=== EXCERPTED PASSAGE ===
===============

Thoughts on Ephesians 2:15

I came across Ephesians 2:15 yesterday while studying with some close friends, and it caused me to do a double take.

Ephesians 2:14-16 (ESV)
For he himself is our peace, who has made us both one and has broken down in his flesh the dividing wall of hostility by abolishing the law of commandments expressed in ordinances, that he might create in himself one new man in place of the two, so making peace, and might reconcile us both to God in one body through the cross, thereby killing the hostility.

Does Paul really claim that Yeshua abolished the law of commandments? It seems pretty black and white when you look at it, but a closer look and a deeper study reveal some issues with this common understanding.

He opens this paragraph to the gentiles at Ephesus by saying “So, remember that at one time you were gentiles, looked down upon and scorned by the Jews for your lack of Covenant with God, and at that time you were separated from Messiah, alienated from the commonwealth of Israel, and foreigners to the covenants which God made with His people, utterly hopeless and without God.” (my own paraphrase)

If you go back to chapter 1 you will discover to what Paul is contrasting this prior hopeless, Godless, covenant-less scenario. Paul is giving us a rundown of everything that God did for us when He chose to send His Son to die for our sins (I’ll let you read it, it spans almost a whole chapter). Basically, God gave the gentiles knowledge of the covenants, gave them hope, gave them an inheritance, and gave them grace by forgiving their sins. Chapter 2 goes on to say “And even tho God gave all authority over the believers to Yeshua as a head and leader of that body, you were still wallowing in your sins and lusts, following the ways of the world, even following satan himself through other men! Yet even so, God, the merciful God that He is, because of his astounding love for us – even though we stank with sin – gave us life thru Messiah, saved us by His grace, and gave us a place of equal inheritance next to Messiah on the throne in Heaven. You have been saved by grace, not by anything of your own doing – it’s God’s gift, so that you can’t foolishly boast.” (Again, my own paraphrase)

Paul is on a tirade of giving the Ephesians both a pat on the back, and a sobering reminder that their faith is not something they get to take credit for, all the glory for their salvation (and ours) goes to God alone.

Then comes the tricky part. Paul tells the Ephesians,

Ephesians 2:10 (ESV)
For we are his workmanship, created in Messiah Yeshua for good works, which God prepared beforehand, that we should walk in them.

Whoa, whoa, whoa, hold up. Let’s back that up just a second. God created us in Messiah for good works, which were prepared beforehand so that we might walk in them? What in the world does that mean? What does he mean by works? And how do we walk in them? I think we need to talk to some friends about this for just a second.

===============

In the thoughts on Ephesians 2:15, what was the writer doing when they came across that verse? Please answer in one sentence.

=== INFORMATION SHOWN ===
===============

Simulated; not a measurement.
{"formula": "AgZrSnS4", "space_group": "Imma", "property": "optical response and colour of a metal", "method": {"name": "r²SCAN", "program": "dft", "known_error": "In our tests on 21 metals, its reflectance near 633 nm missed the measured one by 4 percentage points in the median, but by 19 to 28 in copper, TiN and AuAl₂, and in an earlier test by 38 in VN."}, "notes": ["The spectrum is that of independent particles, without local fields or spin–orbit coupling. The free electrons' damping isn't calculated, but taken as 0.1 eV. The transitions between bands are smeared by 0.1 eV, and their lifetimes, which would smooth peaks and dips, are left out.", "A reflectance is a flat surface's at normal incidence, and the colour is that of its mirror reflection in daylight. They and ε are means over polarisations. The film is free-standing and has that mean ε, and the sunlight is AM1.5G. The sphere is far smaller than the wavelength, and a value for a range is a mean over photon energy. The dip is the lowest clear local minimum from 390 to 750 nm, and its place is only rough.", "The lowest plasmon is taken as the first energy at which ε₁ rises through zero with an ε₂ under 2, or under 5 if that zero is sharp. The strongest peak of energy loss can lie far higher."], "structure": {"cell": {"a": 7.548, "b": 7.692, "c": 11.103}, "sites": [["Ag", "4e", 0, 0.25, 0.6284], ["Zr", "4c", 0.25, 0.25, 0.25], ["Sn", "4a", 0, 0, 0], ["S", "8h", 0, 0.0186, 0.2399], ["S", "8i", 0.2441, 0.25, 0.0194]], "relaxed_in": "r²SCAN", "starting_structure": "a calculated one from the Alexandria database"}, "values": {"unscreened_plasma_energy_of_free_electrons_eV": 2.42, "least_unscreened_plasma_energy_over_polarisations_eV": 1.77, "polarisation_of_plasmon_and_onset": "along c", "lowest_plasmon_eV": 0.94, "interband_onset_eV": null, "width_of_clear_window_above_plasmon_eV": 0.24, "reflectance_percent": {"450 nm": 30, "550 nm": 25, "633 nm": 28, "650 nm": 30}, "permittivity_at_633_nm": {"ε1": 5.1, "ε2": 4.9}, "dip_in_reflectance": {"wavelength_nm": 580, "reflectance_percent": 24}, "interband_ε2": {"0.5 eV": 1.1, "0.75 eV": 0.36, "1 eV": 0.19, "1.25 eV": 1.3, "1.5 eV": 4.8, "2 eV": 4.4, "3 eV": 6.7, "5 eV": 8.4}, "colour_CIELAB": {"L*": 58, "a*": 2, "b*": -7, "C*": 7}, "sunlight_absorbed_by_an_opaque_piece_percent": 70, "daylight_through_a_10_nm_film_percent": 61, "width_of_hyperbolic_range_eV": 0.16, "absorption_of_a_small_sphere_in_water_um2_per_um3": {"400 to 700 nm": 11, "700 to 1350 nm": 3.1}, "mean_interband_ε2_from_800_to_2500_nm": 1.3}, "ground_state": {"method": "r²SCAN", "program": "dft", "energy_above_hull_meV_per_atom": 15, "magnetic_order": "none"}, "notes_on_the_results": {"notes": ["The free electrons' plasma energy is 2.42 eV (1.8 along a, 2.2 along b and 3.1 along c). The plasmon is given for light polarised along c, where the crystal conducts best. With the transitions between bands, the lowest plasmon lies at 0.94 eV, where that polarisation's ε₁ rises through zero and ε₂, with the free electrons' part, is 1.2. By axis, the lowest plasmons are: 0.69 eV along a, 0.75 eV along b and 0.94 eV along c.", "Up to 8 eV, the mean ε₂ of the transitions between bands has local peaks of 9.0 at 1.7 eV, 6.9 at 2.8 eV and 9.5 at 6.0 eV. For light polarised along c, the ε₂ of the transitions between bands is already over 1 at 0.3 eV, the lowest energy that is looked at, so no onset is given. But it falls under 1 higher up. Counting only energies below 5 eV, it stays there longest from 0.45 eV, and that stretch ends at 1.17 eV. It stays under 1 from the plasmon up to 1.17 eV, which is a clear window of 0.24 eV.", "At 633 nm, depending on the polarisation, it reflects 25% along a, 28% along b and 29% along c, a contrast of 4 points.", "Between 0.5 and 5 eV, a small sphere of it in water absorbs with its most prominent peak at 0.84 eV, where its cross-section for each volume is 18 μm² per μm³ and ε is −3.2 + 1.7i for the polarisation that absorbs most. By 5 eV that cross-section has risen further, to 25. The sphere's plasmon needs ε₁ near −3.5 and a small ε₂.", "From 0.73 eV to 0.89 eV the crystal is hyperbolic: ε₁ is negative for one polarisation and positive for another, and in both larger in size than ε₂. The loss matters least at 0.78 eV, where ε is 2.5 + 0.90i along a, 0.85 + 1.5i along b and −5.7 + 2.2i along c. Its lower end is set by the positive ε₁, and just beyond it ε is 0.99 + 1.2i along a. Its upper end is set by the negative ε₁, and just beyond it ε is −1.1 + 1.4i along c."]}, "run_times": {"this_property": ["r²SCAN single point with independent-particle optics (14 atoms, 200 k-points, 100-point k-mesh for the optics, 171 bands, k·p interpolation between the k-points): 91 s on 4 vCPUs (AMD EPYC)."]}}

===============

=== REPLY TO THE TASK ===
The writer was studying with some close friends.